The Joe Biden administration’s North Korea policy review is in the final stages. Last week, acting Assistant Secretary of State for East Asian and Pacific Affairs Sung Kim said that the review would be completed in a few weeks. State Department spokesperson Ned Price described the visits to Japan and Korea this week by Secretary of State Tony Blinken and Defense Secretary Lloyd Austin an “important element in the North Korea policy review in progress.”
 
After in-person consultations with Korea and Japan and the first U.S.-China high-level meeting in Anchorage on Thursday and Friday, the Biden administration will complete its approach. It is a very fast pace, considering that it took about six months in the past. While North Korea, South Korea, Japan and China are waiting for the North Korea policy announcement and closely watching how their demands will be reflected. One thing that is certain is that the new North Korea policy is not the magical solution to the nuclear issue.
 
In any country, a democratic leader obsesses over making accomplishments during the term. The leader wants to grab the train of history.
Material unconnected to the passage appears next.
Simulation summary

With r²SCAN, we obtain for a hydrogen interstitial defect in VOs in Pm-3m a H binding energy (one added atom) of -0.51 eV, a lattice volume expansion due to a single hydrogen interstitial of 2.3 Å³ and a change in total magnetic moment of the cell on adding one H atom of -0.78 μ_B. With r²SCAN, we obtain for a hydrogen interstitial defect in Zr<sub>3</sub>Zn<sub>3</sub>N in Fd-3m a H binding energy (one added atom) of 0.68 eV, a lattice volume expansion due to a single hydrogen interstitial of 0.5 Å³ and a change in total magnetic moment of the cell on adding one H atom of 0.00 μ_B. With r²SCAN, we obtain for a hydrogen interstitial defect in LaMgB<sub>5</sub>O<sub>10</sub> (lanthanum magnesium pentaborate) in P2<sub>1</sub>/c a H binding energy (one added atom) of -2.68 eV, a lattice volume expansion due to a single hydrogen interstitial of 1.3 Å³ and a change in total magnetic moment of the cell on adding one H atom of 1 μ_B. With r²SCAN, we obtain for a hydrogen interstitial defect in Ti<sub>2</sub>TaCN<sub>2</sub> in P6<sub>3</sub>/mmc a H binding energy (one added atom) of -0.92 eV, a lattice volume expansion due to a single hydrogen interstitial of 3.1 Å³ and a change in total magnetic moment of the cell on adding one H atom of 0.00 μ_B. Calculations on a hydrogen interstitial defect in LaRh<sub>6</sub>GeAs<sub>3</sub> in P-6m2 with r²SCAN yield a H binding energy (one added atom) of -0.67 eV, a lattice volume expansion due to a single hydrogen interstitial of 3.2 Å³ and a change in total magnetic moment of the cell on adding one H atom of 0.00 μ_B. With r²SCAN, we obtain for a hydrogen interstitial defect in Ti<sub>8</sub>Co<sub>17</sub>Al<sub>7</sub> in Fm-3m a H binding energy (one added atom) of -0.15 eV, a lattice volume expansion due to a single hydrogen interstitial of 1.6 Å³, a change in total magnetic moment of the cell on adding one H atom of -0.99 μ_B and a net moment loss −ΔM on addition of one H atom of 0.99 μ_B. With r²SCAN, we obtain for a hydrogen interstitial defect in TiOsIrGa in F-43m (remark: may include the filling of a band) a H binding energy (one added atom) of -1.48 eV. Calculations on a hydrogen interstitial defect in Nd<sub>6</sub>Mg<sub>20</sub>In<sub>3</sub> in R-3m with r²SCAN (remark: 4f moments left out) yield a H binding energy (one added atom) of 0.93 eV, a lattice volume expansion due to a single hydrogen interstitial of 1.3 Å³ and a change in total magnetic moment of the cell on adding one H atom of 0.91 μ_B. Calculations on interstitial H in TiMo2B4 in Immm with r²SCAN (remark: in a cell of 28 atoms) yield a H binding energy (one added atom) of -1.34 eV and a lattice volume expansion due to a single hydrogen interstitial of 2.7 Å³. With r²SCAN, we obtain for a hydrogen interstitial defect in CoFeN in P4mm a H binding energy (one added atom) of -0.29 eV, a lattice volume expansion due to a single hydrogen interstitial of 0.1 Å³, a change in total magnetic moment of the cell on adding one H atom of 0.10 μ_B and a net moment loss −ΔM on addition of one H atom of -0.10 μ_B. Calculations on a hydrogen interstitial defect in Tm<sub>2</sub>ZrNi<sub>2</sub> in P-1 with BEEF-vdW (remark: 4f moments left out) yield a H binding energy (one added atom) of 0.82 eV, a lattice volume expansion due to a single hydrogen interstitial of -1.4 Å³ and a change in total magnetic moment of the cell on adding one H atom of 0.00 μ_B. With r²SCAN, we obtain for a hydrogen interstitial defect in Mg<sub>11</sub>Zn<sub>4</sub>CrS<sub>16</sub> in I4/mmm a H binding energy (one added atom) of -1.04 eV, a lattice volume expansion due to a single hydrogen interstitial of 15.2 Å³ and a change in total magnetic moment of the cell on adding one H atom of -0.44 μ_B. Calculations on a hydrogen interstitial defect in Gd<sub>2</sub>MgSiO<sub>6</sub> in P2<sub>1</sub>/c with r²SCAN yield a H binding energy (one added atom) of -3.22 eV, a lattice volume expansion due to a single hydrogen interstitial of 4.0 Å³ and a change in total magnetic moment of the cell on adding one H atom of 1 μ_B. Calculations on a hydrogen interstitial defect in Ti<sub>7</sub>B<sub>4</sub>C<sub>5</sub> in R-3m with r²SCAN (remark: in a cell of 48 atoms) yield a H binding energy (one added atom) of -0.89 eV and a lattice volume expansion due to a single hydrogen interstitial of 2.6 Å³. Calculations on a hydrogen interstitial defect in α-molybdenum disilicide with r²SCAN yield a H binding energy (one added atom) of -1.34 eV, a lattice volume expansion due to a single hydrogen interstitial of 3.4 Å³ and a change in total magnetic moment of the cell on adding one H atom of 0.00 μ_B. Calculations on interstitial H in Mg4MnO5 in I4/m with r2SCAN+U yield a H binding energy (one added atom) of -3.17 eV, a lattice volume expansion due to a single hydrogen interstitial of 3.9 Å³ and a change in total magnetic moment of the cell on adding one H atom of 1 μ_B.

In the 30 years of the North Korean nuclear crisis, each U.S. administration pursued resolution with fancy branded policies, the North Korea-US Geneva Nuclear Agreement in the Clinton administration, multilateral resolution through six-party talks of Bush, strategic patience of Obama and maximum pressure and engagement of Trump.
 
When a new administration is launched, the North Korea policy of the predecessor is pushed off the desk in the grand name of policy review and a fresh new picture is drawn. When a bilateral negotiation fails, a multilateral meeting is promoted. After imposing half-hearted sanctions and waiting for North Korea to surrender, a reality show-style summit was staged. Major American media came up with terms like ABC, anything but Clinton, or ABT, anything but Trump.
 
But it has failed each time. For North Korea with decades of inherited dictatorial rule, a new administration in the U.S. that would last four or eight years was considered a “chance,” despite the presence of the superpower, and in the meantime, North Korea’s nuclear and missile capability was enhanced.
 
I hope the Biden administration would be a little different. At least, the beginning is not bad. Secretary of State Tony Blinken said at the House foreign affairs committee on March 10 that the new U.S. administration sought “the different pressure point” to secure the best means for progress in North Korea’s denuclearization. While it is uncertain whether the pressure point will be human rights in North Korea or additional pressure on China, the Trump administration’s “maximum pressure” is likely to be continued in any form.
 
H.R. McMaster, a lecturer at Stanford University’s Hoover Institute who served as the National Security Advisor for Trump, presented a 28-page report to the Senate Armed Services Committee on global security challenges on March 2. I envy this report because it follows the tradition of hearing predecessor’s concerns, which is nonexistent in Korea. Here, McMaster pointed out two wrong assumptions on the process of third-generation succession of the Kim Il Sung family as the background of failed diplomatic efforts.
 
He claimed the policy failed because the U.S. had futile hopes that North Korea’s opening — sometimes called “Sunshine Policy” — would change the essence of the regime or the belief that Kim family’s rule was not sustainable and would collapse before the North developed and deployed nuclear weapons and long-range missiles. He also argued that the United States should exert maximum pressure until Kim decides that his regime was safer without the nuclear program than with it. He proposed three principles: not offering initial agreement or compensation to bring Pyongyang to the talk table; persuading China to enforce UN sanctions as it makes up 95 percent of North Korea’s trade; and showing the willingness and capacity to use military power against North Korea if necessary.
 
I hope the democratic leaders today will reference McMaster’s advice.